# [How to complete this task]
When the word "includes" appears in a line of the data below, list that line.

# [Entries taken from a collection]

Simulation summary

Task: estimate the DFT (PBEsol) result for BeCdNBr in P3m1 (at 5 GPa).
Answer: volume 16.9 Å³/atom

Q: What does LDA (VWN) give for MoZrTe4 in P-6m2?
A: The calculated band gap is 0.00 eV.

Task: estimate the DFT (PBE) result for delta′-Ti2N in I41/amd (+3% biaxial strain in the (001) plane, other dimensions held).
Answer: mean distance to the nearest neighbour 2.046 Å, shortest distance from N to its first shell of neighbours 2.046 Å and longest distance from N to its first shell of neighbours 2.143 Å

Task: estimate the DFT (PBEsol) result for MoTiZr2Si8 in P2 (+2% uniaxial strain along [100]).
Answer: density of states within about 0.4 eV of the Fermi level 0.342 states/eV per atom

Q: What does DFT-LDA give for AlGaSb2 in P3m1 (-4.5% biaxial strain in the (11-20) plane, other dimensions held) (remark: without LO-TO splitting)?
A: The highest zone-center phonon frequency is 366 cm-1.

When Zn3MgO4 (alloy, P63mc) is measured, the band gap is 3.83 eV (film, optical absorption).
Task: estimate the DFT (PBE) result for Zn3MgO4 in Cm (-1.5% biaxial strain in the (100) plane).
Answer: calculated band gap 1.21 eV

Task: estimate the WC result for TiHfSi4 in Amm2 (+3% biaxial strain in the (001) plane).
Answer: calculated band gap 0.00 eV

Q: What does DFT-LDA give for Ge2Ga2Se5 in P-3m1?
A: The volume is 20.9 Å³/atom.

Q: What does DFT (PBEsol) give for NaPSeTe in P3m1 (at 1.5 GPa)?
A: The volume is 29.5 Å³/atom.

Task: estimate the DFT (PBEsol) result for CuLiF2 in P4/mmm (remark: doubtful: it relaxed to a cell whose proportions differ from the given one's by over 8%; without LO-TO splitting).
Answer: highest zone-center phonon frequency 318 cm-1

Q: What does DFT (PBE) give for Fe3SSe2 in P-6m2?
A: The lattice constant a is 3.713 Å, the lattice constant c is 15.29 Å, the density is 6.504 g/cm³, the mean distance to the nearest neighbour is 2.428 Å, the shortest distance from S to its first shell of neighbours is 2.402 Å and the longest distance from S to its first shell of neighbours is 2.483 Å.

Q: What does DFT (r2SCAN) give for C15 Ru2Th (+1% biaxial strain in the (001) plane) (remark: without LO-TO splitting)?
A: The highest zone-center phonon frequency is 239 cm-1.

Task: estimate the DFT (PBE) result for PtNiTe2 in P-3m1.
Answer: calculated band gap 0.00 eV

Task: estimate the DFT (PBEsol) result for GaAl5Sb3As3 in Pm (+1% uniaxial strain along [001]).
Answer: volume 26.1 Å³/atom

Task: estimate the DFT (PBE) result for GaAlCu2Co2As2 in Pm (+2.4% biaxial strain in the (100) plane).
Answer: density of states within about 0.2 eV of the Fermi level 0.433 states/eV per atom, energy relative to the unstrained cell 6.887 meV/atom and mean in-plane stress, positive in tension 2.960 GPa

Task: estimate the PBE+U result for Fe2Na2F7 in Imm2.
Answer: largest spin moment on one atom 4.420 μB

Task: estimate the BLYP result for CdSiCTe in P3m1 (remark: doubtful: it includes the strain energy of another functional's geometry).
Answer: formation energy 0.63 eV/atom

Task: estimate the DFT (PBEsol) result for WHf3O8 in Pmmm (+3% biaxial strain in the (001) plane).
Answer: lattice constant a 3.644 Å, lattice constant b 5.108 Å, lattice constant c 6.879 Å, density 10.99 g/cm³, mean distance to the nearest neighbour 2.154 Å and shortest distance from O to its first shell of neighbours 2.138 Å

Task: estimate the DFT (PBE) result for NiCoO2 in R-3m (-3.6% biaxial strain in the (0001) plane, other dimensions held).
Answer: net magnetic moment 0.25 μB/atom

Q: What does DFT-LDA give for In2GaAsSb2 in P3m1 (at 6 GPa) (remark: without LO-TO splitting)?
A: The highest zone-center phonon frequency is 246 cm-1.

Task: estimate the DFT (PBE) result for ZrTi3O8 in P2/m (remark: doubtful: it includes the strain energy of another functional's geometry).
Answer: formation energy -3.07 eV/atom

Task: estimate the DFT-LDA result for cubic CsPbBr3 in Pm-3m (at 1.5 GPa).
Answer: calculated smallest direct gap 1.271 eV

Q: What does PBE+D3(BJ) give for Zn2PI in P3m1?
A: The elastic constant C13 is 7.93 GPa, the elastic constant C33 is 46.50 GPa, the elastic constant C44 is 3.93 GPa and the Poisson's ratio (Hill average) is 0.326.

Q: What does DFT (PBE) give for WTaCAl in R3m?
A: The density is 11.77 g/cm³, the mean distance to the nearest neighbour is 2.317 Å, the lattice constant a is 3.062 Å, the lattice constant c is 21.06 Å and the mean distance from the Ta site to its 3 nearest neighbours is 2.167 Å.

Experimentally, PdMn (CuAuI type, P4/mmm) has an ordered moment of 4.4 μB (for Mn, 298 K, neutron diffraction).
Q: What does AM05 give for L10 PdMn in P4/mmm (remark: not the ground state)?
A: The density of states within about 0.2 eV of the Fermi level is 0.457 states/eV per atom, the mean Fermi velocity is 5.470 10⁵ m/s, the spin polarisation near the Fermi level is -39.24 % and the largest spin moment on one atom is 3.838 μB.

Task: estimate the DFT (PBEsol) result for Sn2CuPd in P3m1.
Answer: density of states within about 0.4 eV of the Fermi level 0.367 states/eV per atom

Task: estimate the EAM (force field) result for Zr5CuPb3 in P63/mcm (at 0.5 GPa) (remark: doubtful: it relaxed to a cell whose proportions differ from the given one's by over 8%).
Answer: volume 26.1 Å³/atom

Task: estimate the DFT (PBE) result for AlGa2InP4 in Cm (+2% biaxial strain in the (010) plane).
Answer: energy relative to the unstrained cell 8.290 meV/atom and mean in-plane stress, positive in tension 3.010 GPa

Q: What does DFT (PBEsol) give for VIrSi2 in Pmc21?
A: The calculated band gap is 0.00 eV.

Q: What does MACE-MPA-0 (machine-learned potential) give for NiCo3GeSi3 in R3?
A: The elastic constant C44 is 90.44 GPa.

Q: What does DFT (r2SCAN) give for Ta2S5 in P2/m?
A: The volume is 24.6 Å³/atom.

Q: What does RPBE give for Zr2AuScO6 in I-42m (on the lattice of ScAgZr2O6)?
A: The calculated band gap is 0.19 eV.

# [Task answer]
Task: estimate the BLYP result for CdSiCTe in P3m1 (remark: doubtful: it includes the strain energy of another functional's geometry).
Task: estimate the DFT (PBE) result for ZrTi3O8 in P2/m (remark: doubtful: it includes the strain energy of another functional's geometry).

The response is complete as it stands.